*** Opening of SOURCE PASSAGE ***

Stages of Grief and Loss
The stages of grief have evolved and changed over the years since their introduction. It was Dr. Elisabeth Kübler-Ross who first came up with the five stages of grief which are denial, anger, bargaining, depression, and acceptance. It is important to know that we do not move through the stages of grief in a nice and neat linear fashion, spending a fixed amount of time on each feeling. We move through the stages in a very personal way and it is dependent on a lot of factors. The stages are meant to show us what the terrain of grief may look like so we are better prepared to cope with the feelings of loss. Below are the five stages.
A common first stage that is explored in grief counseling is the denial stage. Denial is meant to act as a survival mechanism. Sometimes the feelings are so strong that we need something to avoid the overwhelming emotions. It's okay to be in denial for a period of time. Often the denial is coupled with the feeling of shock and numbness. Meaninglessness can sink in at this stage as well. As you start to accept the reality of the loss you will begin to ask yourself questions. This means that you are starting to let some of the feelings come up so that you can process them more fully. This means that you are becoming stronger and denial is starting to fade.
Anger is a very important part of the healing process. It is vital that you let it in and feel it as much as you can. There is no need to suppress anger, and doing so may interfere with your healing process. Grief counseling gives you the opportunity to experience the grief in a safe and controlled place. At times the anger can feel endless. However, the more you honestly feel it, the more it starts to go away. Under the anger is a lot of pain. You may feel abandoned and betrayed. You may feel "jipped" or taken advantage of. These are all very normal feelings during the anger stage. You may become angry with yourself, with the person who left you, or with someone else that you are close to.

*** Close of SOURCE PASSAGE ***

WHAT NEEDS TO BE DONE:
Use the text on the stages of grief and loss to answer these questions.
(a) Who first came up with the five stages of grief?
(b) What kind of mechanism is denial meant to act as?
(c) According to the text, what is under the anger?

*** Opening of PROVIDED MATERIAL ***

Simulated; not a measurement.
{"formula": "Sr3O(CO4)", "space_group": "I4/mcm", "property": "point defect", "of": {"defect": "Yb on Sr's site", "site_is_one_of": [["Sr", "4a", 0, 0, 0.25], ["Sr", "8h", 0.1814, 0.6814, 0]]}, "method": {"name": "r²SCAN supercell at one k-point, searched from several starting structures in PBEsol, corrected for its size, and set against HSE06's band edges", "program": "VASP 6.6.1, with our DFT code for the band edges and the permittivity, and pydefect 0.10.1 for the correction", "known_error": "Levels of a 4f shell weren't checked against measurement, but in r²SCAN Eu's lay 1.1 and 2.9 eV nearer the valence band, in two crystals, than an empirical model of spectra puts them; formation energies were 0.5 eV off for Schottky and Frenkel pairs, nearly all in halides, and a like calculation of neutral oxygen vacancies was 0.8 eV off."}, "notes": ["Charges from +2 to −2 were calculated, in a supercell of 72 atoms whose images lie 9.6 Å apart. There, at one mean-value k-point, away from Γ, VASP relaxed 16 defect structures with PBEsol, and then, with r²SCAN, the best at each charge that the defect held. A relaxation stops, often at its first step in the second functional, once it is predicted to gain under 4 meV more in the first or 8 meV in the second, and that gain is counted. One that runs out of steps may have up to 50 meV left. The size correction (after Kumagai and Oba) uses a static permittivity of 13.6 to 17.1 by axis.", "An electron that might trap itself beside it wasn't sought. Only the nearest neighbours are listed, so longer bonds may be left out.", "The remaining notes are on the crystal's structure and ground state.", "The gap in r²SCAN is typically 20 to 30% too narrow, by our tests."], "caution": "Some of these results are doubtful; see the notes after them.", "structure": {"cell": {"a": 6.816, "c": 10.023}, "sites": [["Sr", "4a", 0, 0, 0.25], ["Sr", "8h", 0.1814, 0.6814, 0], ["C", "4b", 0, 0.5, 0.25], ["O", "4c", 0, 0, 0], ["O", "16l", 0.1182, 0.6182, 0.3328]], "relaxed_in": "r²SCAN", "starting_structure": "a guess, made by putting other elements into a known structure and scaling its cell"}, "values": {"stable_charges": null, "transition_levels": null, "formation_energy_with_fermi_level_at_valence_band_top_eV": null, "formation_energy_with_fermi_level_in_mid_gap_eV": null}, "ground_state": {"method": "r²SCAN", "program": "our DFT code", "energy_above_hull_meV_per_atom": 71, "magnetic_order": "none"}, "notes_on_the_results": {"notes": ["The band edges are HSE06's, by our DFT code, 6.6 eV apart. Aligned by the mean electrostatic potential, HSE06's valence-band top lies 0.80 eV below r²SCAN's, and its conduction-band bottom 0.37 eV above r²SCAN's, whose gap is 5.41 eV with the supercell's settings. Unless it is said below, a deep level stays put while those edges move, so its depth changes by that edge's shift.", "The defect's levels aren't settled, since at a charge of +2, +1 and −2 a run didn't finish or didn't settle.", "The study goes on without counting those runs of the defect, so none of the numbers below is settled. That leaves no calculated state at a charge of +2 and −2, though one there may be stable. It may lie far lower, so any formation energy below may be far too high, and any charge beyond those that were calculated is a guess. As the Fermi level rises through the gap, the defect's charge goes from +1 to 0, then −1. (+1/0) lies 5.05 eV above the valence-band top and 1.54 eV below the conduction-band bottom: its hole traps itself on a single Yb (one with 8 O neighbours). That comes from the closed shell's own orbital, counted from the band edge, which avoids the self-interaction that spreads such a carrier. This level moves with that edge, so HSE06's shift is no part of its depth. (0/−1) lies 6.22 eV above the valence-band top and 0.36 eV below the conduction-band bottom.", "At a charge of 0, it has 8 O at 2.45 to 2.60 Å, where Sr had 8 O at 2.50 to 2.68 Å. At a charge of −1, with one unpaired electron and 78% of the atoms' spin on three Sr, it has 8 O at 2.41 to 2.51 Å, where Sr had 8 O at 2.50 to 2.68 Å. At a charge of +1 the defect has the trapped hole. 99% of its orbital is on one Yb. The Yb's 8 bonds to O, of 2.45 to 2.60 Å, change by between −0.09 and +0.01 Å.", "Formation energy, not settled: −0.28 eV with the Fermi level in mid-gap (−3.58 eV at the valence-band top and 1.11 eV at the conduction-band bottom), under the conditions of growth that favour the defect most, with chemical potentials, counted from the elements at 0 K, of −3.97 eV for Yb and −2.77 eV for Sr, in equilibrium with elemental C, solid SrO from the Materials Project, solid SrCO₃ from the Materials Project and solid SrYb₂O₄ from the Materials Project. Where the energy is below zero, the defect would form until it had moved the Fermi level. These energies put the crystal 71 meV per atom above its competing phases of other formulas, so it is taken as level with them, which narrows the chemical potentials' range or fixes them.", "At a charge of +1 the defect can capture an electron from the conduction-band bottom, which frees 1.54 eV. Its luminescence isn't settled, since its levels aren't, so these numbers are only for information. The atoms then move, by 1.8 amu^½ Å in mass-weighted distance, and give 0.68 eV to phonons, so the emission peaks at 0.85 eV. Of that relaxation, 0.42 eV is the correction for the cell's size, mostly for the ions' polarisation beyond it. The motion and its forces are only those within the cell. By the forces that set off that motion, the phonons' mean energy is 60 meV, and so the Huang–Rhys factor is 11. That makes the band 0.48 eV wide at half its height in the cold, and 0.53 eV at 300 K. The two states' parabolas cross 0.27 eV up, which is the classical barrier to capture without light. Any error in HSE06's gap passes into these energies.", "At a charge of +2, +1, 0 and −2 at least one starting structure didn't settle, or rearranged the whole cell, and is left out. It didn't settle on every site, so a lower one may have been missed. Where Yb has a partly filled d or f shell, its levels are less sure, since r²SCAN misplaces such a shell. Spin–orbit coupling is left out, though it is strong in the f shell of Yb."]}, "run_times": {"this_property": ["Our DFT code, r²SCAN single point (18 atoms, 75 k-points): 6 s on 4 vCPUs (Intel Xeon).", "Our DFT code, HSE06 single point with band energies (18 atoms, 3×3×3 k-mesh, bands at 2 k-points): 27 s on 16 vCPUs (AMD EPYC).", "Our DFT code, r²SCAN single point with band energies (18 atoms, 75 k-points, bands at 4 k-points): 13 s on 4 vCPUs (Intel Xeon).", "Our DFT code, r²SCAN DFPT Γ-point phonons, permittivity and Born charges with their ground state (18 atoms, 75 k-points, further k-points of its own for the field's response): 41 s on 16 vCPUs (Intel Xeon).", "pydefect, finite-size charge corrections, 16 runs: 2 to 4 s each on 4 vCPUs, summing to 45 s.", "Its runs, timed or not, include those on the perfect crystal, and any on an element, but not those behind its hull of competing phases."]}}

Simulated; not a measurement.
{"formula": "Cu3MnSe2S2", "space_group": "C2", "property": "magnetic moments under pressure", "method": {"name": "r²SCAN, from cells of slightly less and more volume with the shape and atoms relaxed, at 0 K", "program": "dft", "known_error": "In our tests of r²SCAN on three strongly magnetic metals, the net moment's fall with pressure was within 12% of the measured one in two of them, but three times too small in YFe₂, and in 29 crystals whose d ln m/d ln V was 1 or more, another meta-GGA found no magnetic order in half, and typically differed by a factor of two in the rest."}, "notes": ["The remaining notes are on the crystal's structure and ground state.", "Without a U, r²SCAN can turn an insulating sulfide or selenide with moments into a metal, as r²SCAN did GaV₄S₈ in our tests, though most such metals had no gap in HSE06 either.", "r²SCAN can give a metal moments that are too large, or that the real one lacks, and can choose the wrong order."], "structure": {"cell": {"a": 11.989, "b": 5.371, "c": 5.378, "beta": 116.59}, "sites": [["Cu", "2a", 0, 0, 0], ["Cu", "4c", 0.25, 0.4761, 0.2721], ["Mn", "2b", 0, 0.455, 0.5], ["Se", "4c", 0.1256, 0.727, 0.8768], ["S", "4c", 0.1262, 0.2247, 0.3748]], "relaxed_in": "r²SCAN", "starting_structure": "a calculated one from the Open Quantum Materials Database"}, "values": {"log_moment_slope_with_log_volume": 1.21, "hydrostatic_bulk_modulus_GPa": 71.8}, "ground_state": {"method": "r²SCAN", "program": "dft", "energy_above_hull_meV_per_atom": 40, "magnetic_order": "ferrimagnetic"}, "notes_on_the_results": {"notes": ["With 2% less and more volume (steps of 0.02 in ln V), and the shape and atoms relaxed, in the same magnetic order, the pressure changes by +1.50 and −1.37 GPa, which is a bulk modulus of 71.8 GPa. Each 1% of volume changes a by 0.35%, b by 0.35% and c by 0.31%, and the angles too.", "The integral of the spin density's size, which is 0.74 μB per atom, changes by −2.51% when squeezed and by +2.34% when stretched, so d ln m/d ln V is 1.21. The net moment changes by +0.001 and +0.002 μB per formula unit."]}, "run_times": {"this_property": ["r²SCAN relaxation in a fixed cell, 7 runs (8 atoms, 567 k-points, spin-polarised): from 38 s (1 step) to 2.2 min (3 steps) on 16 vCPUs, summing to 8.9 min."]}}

*** Close of PROVIDED MATERIAL ***

OUTPUT:
(a) Dr. Elisabeth Kübler-Ross
(b) A survival mechanism
(c) A lot of pain